Why do you use events?
Use:
if (BusyDraw) {
…
} else Sleep(0)

imported_jwatte · December 1, 2003, 12:12pm

Synchronization is somewhat tricky, and none of the suggestions here seem like a great idea.

Are you using VertexArrayRange? If you are, then you have to execute an SFENCE after the writes to the range, before you’re guaranteed to see the changes on the other (logical) CPU, or on the bus, for that matter.

Also, when using VertexArrayRange, the drawing is asynchronous, even after DrawElements or SwapBuffers.

If you’re using plain vertex arrays (malloc() or similar) and no VertexArrayRange(), then as soon as DrawArrays/DrawElements/DrawRangeElements returns, the data has been copied to GL and you can do whatever you want with it.

It’s been my experience that multi-threading something that updates “in place” is almost never the right thing to do, neither in computer graphics nor in any other situation. Multi-threading in a FIFO manner, where one thread is a consumer, and one is a producer, is a little better. I e, you’d do something like this:

initialization:

CRITICAL_SECTION cs[2]; InitializeCriticalSection(…);
float myVertexArrays[2][ARRAY_SIZE];
HEVENT startup = CreateEvent(…);
threadA = CreateThread(ThreadAFunc);
threadB = CreateThread(ThreadAFunc);

ThreadAFunc()
{
EnterCriticalSection(&cs[0]);
int current = 0;
SetEvent(startup);
forever() {
produceIntoBuffer(myVertexArrays[current]);
LeaveCriticalSection(&cs[current]);
current = 1-current;
EnterCriticalSection(&cs[current]);
}
}

ThreadBFunc()
{
WaitForSingleObject(startup);
int current = 0;
forever() {
EnterCriticalSection(&cs[current]);
drawOutOfArray(myVertexArrays[current]);
LeaveCriticalSection(&cs[current]);
current = 1-current;
}
}

This will implement producer/consumer parallelism. Note that it still has a race, in that both arrays could be un-locked at the same time, and a thread getting both arrays in quick succession.

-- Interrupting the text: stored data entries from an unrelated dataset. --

{"compound": "SrCa2(TeO3)3", "space_group": "P21", "method": "r2SCAN meta-GGA", "stiffness matrix element C44 [GPa]": 20.3, "stiffness matrix element C55 [GPa]": 15.9, "stiffness matrix element C66 [GPa]": 14.9, "stiffness matrix element C15 [GPa]": -2.3, "stiffness matrix element C25 [GPa]": 4.5, "stiffness matrix element C35 [GPa]": -5.3}
{"compound": "Ba2CaSi2O6", "space_group": "R-3m", "method": "HSE06 hybrid DFT", "ε∞": 3.12, "optical index n": 1.77, "birefringence magnitude": 0.000, "R (below Eg)": 0.077, "high-frequency polarizability α∞ [Å³ per formula unit]": 17.9}
{"compound": "Sr4PtO6", "space_group": "R-3c", "system": "at 300 K", "method": "r2SCAN meta-GGA", "median mean free path of heat-carrying phonons [nm]": 22, "median group speed of heat-conducting phonon modes [km/s]": 2.6, "median lifetime of the phonons responsible for heat conduction [ps]": 7.1}
{"compound": "AgCoS2", "space_group": "R-3m", "method": "r2SCAN meta-GGA", "vibrational contribution to the free energy at 50 K [meV/atom]": 45, "vibrational contribution to the free energy at 100 K [meV/atom]": 41, "vibrational contribution to the free energy at 200 K [meV/atom]": 25, "vibrational contribution to the free energy at 298 K [meV/atom]": 1, "vibrational contribution to the free energy at 600 K [meV/atom]": -115, "vibrational contribution to the free energy at 1000 K [meV/atom]": -327}
{"compound": "BeZnSi2P4", "space_group": "I-4", "method": "r2SCAN meta-GGA", "phonon cutoff frequency [cm⁻¹]": 575, "highest zone-center longitudinal optical phonon frequency [cm⁻¹]": 575, "centroid of the phonon DOS [cm⁻¹]": 332, "first-moment Debye temperature [K]": 637, "widest gap in the phonon density of states [cm⁻¹]": 49, "ZPVE [meV/atom]": 61.8}
{"compound": "MgHg2S3", "space_group": "Cmc21", "system": "mobile holes (h⁺)", "method": "r2SCAN+SOC", "remark": "The undoped crystal's own electrons and holes change the coefficient by 10 μV/K or more up to 10¹⁸ per cm³ at 900 K, and the second set's often at heavier doping and lower temperature too. Those values hang on the gap, and on giving electrons and holes the same relaxation time. r2SCAN usually makes a gap too narrow. HSE06 gives these bands a gap of 1.74 eV", "thermoelectric power (TEP) at 300 K with doping of 1e+18 per cubic centimetre [uV/K]": 566, "thermoelectric power (TEP) at 300 K with doping of 1e+19 per cubic centimetre [uV/K]": 371, "thermoelectric power (TEP) at 300 K with doping of 1e+20 per cubic centimetre [uV/K]": 195, "thermoelectric power (TEP) at 300 K with doping of 1e+21 per cubic centimetre [uV/K]": 73}
{"compound": "Zn5TeSe4", "space_group": "I-4m2", "system": "electron carriers", "method": "r2SCAN+SOC", "thermoelectric power (TEP) at 900 K with doping of 1e+18 per cubic centimetre [uV/K]": -376, "thermoelectric power (TEP) at 900 K with doping of 1e+19 per cubic centimetre [uV/K]": -191, "thermoelectric power (TEP) at 900 K with doping of 1e+20 per cubic centimetre [uV/K]": -68}
{"compound": "Ba2NbVO6", "space_group": "I4/mmm", "method": "r2SCAN+U", "shortest Nb–O distance [angstrom]": 2.00, "shortest V–O distance [angstrom]": 2.01, "shortest Ba–O distance [angstrom]": 2.84}
{"compound": "SrSn3Se4", "space_group": "Cmmm", "method": "r2SCAN+rVV10", "remark": "has imaginary modes; without LO-TO splitting", "highest-frequency Γ mode without LO–TO splitting [cm⁻¹]": 157}
{"compound": "olivine-type Mn2SiS4", "space_group": "Pnma", "method": "r2SCAN and HSE06", "wavenumber ν̃ of the most intense IR line [cm⁻¹]": 536, "intensity of the strongest IR band [km/mol]": 720, "IR intensity summed over all modes [km/mol]": 3135, "highest LO frequency of the IR-active modes [cm⁻¹]": 582}
{"compound": "K3GdSi2O7", "space_group": "P63/mcm", "method": "r2SCAN and HSE06", "static dielectric constant κ": 8.4}
{"compound": "YGaS3", "space_group": "Ama2", "method": "r2SCAN+rVV10 and r2SCAN", "electron Fröhlich parameter αe": 1.53, "electron polaron stabilization energy [meV]": 62, "polaron-renormalized electron effective mass [m0]": 0.98, "hole–LO-phonon Fröhlich coupling αh": 2.14, "E_bind of the hole polaron [meV]": 90, "polaron-renormalised hole mass [m0]": 2.4}
{"compound": "Na2Mg(SeO4)2·2H2O", "space_group": "P-1", "method": "r2SCAN meta-GGA", "rms displacement of O along the a axis at 298 K [angstrom]": 0.116, "O rms displacement from equilibrium along b, ⟨u_b²⟩^(1/2), at 298 K [angstrom]": 0.118, "rms displacement of O along c at 298 K [angstrom]": 0.117}
{"compound": "La2NI3", "space_group": "C2/m", "system": "at 600 K", "method": "r2SCAN+rVV10", "κL [W m-1 K-1]": 0.84, "lattice thermal conductivity without isotope scattering [W m-1 K-1]": 0.84, "polycrystalline lattice thermal conductivity (100 nm grain size) [W m-1 K-1]": 0.75, "lattice thermal diffusivity αL [mm²/s]": 0.69, "CV [MJ/(m³ K)]": 1.21, "heat-capacity-weighted anharmonic phonon linewidth as a percentage of frequency": 7.3}
{"compound": "BeSnSb2", "space_group": "I-42d", "system": "electron carriers", "method": "r2SCAN+SOC", "remark": "The undoped crystal's own electrons and holes change the coefficient by 10 μV/K or more up to 10¹⁹ per cm³ at 300 K, up to 10¹⁹ at 600 K and up to 10²⁰ at 900 K, and the second set's often at heavier doping and lower temperature too. Those values, of which some even have their sign reversed, hang on the gap, and on giving electrons and holes the same relaxation time. r2SCAN usually makes a gap too narrow. HSE06 gives these bands a gap of 0.37 eV", "(PF/τ)_max (300 K) [×10¹⁰ W/(m K² s)]": 6.5, "(PF/τ)_max (600 K) [×10¹⁰ W/(m K² s)]": 26, "(PF/τ)_max (900 K) [×10¹⁰ W/(m K² s)]": 54}
{"compound": "CrW3O12", "space_group": "P1", "system": "electron carriers", "method": "r2SCAN+SOC", "(PF/τ)_max (300 K) [×10¹⁰ W/(m K² s)]": 14, "(PF/τ)_max (600 K) [×10¹⁰ W/(m K² s)]": 17, "(PF/τ)_max (900 K) [×10¹⁰ W/(m K² s)]": 16}
{"compound": "alpha-mercury(I) molybdate", "space_group": "C2/c", "system": "at 300 K", "method": "r2SCAN+rVV10", "median mean free path of heat-carrying phonons [nm]": 24, "median group speed of heat-conducting phonon modes [km/s]": 1.8, "median lifetime of the phonons responsible for heat conduction [ps]": 15}
{"compound": "Zn2TeS", "space_group": "P-4m2", "method": "r2SCAN meta-GGA", "stiffness matrix element C11 [GPa]": 110, "stiffness matrix element C12 [GPa]": 26.9, "stiffness matrix element C13 [GPa]": 48.4, "stiffness matrix element C33 [GPa]": 84.4, "stiffness matrix element C44 [GPa]": 38.2, "stiffness matrix element C66 [GPa]": 18.9}
{"compound": "AlGeS", "space_group": "R-3m", "method": "r2SCAN+rVV10", "rms displacement of Al along c at 298 K [angstrom]": 0.109, "rms displacement of Al perpendicular to c at 298 K [angstrom]": 0.100, "rms displacement of Ge along c at 298 K [angstrom]": 0.104, "rms displacement of Ge perpendicular to c at 298 K [angstrom]": 0.110, "rms displacement of S along c at 298 K [angstrom]": 0.119, "rms displacement of S perpendicular to c at 298 K [angstrom]": 0.095}
{"compound": "Ca8PtN4", "space_group": "F-43m", "method": "r2SCAN meta-GGA", "vibrational contribution to the free energy at 50 K [meV/atom]": 43, "vibrational contribution to the free energy at 100 K [meV/atom]": 40, "vibrational contribution to the free energy at 200 K [meV/atom]": 25, "vibrational contribution to the free energy at 298 K [meV/atom]": 1, "vibrational contribution to the free energy at 600 K [meV/atom]": -114, "vibrational contribution to the free energy at 1000 K [meV/atom]": -326}
{"compound": "bismuth disulfide", "space_group": "C2/m", "system": "electron carriers", "method": "HSE06+SOC", "thermoelectric power (TEP) at 900 K with doping of 1e+18 per cubic centimetre [uV/K]": -632, "thermoelectric power (TEP) at 900 K with doping of 1e+19 per cubic centimetre [uV/K]": -444, "thermoelectric power (TEP) at 900 K with doping of 1e+20 per cubic centimetre [uV/K]": -259, "thermoelectric power (TEP) at 900 K with doping of 1e+21 per cubic centimetre [uV/K]": -106}
{"compound": "Ba2MgUO6", "space_group": "Fm-3m", "system": "holes", "method": "r2SCAN+SOC", "remark": "The holes are so heavy that they may hop rather than move in bands, which the calculation assumes", "thermoelectric power (TEP) at 600 K with doping of 1e+18 per cubic centimetre [uV/K]": 845, "thermoelectric power (TEP) at 600 K with doping of 1e+19 per cubic centimetre [uV/K]": 646, "thermoelectric power (TEP) at 600 K with doping of 1e+20 per cubic centimetre [uV/K]": 448, "thermoelectric power (TEP) at 600 K with doping of 1e+21 per cubic centimetre [uV/K]": 246}
{"compound": "ytterbium oxysulfide", "space_group": "P-3m1", "system": "at 300 K", "method": "r2SCAN meta-GGA", "phonon frequency below which 50% of the heat is carried [cm⁻¹]": 68, "phonon frequency below which 90% of the heat is carried [cm⁻¹]": 132}
{"compound": "Ruddlesden-Popper Ba2ZrO4", "system": "O 1s core level, reference: IrO2, in space group 136", "method": "r2SCAN meta-GGA", "binding energy with respect to the top of the valence band [eV]": 527.50, "core-level binding energy shift [eV]": -2.50, "initial-state shift [eV]": -3.88, "screening contribution to ΔEB [eV]": 1.38}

However, both sides will always be using consistent data.

If you don’t mind using an event, you can use a producer event and a consumer event, and enforce exactly 1 level of parallelization, which will be correct in addition to consistent, but may waste a little more time on synchronization (the bet in the previous code is that critical sections are more efficient than raw events on average).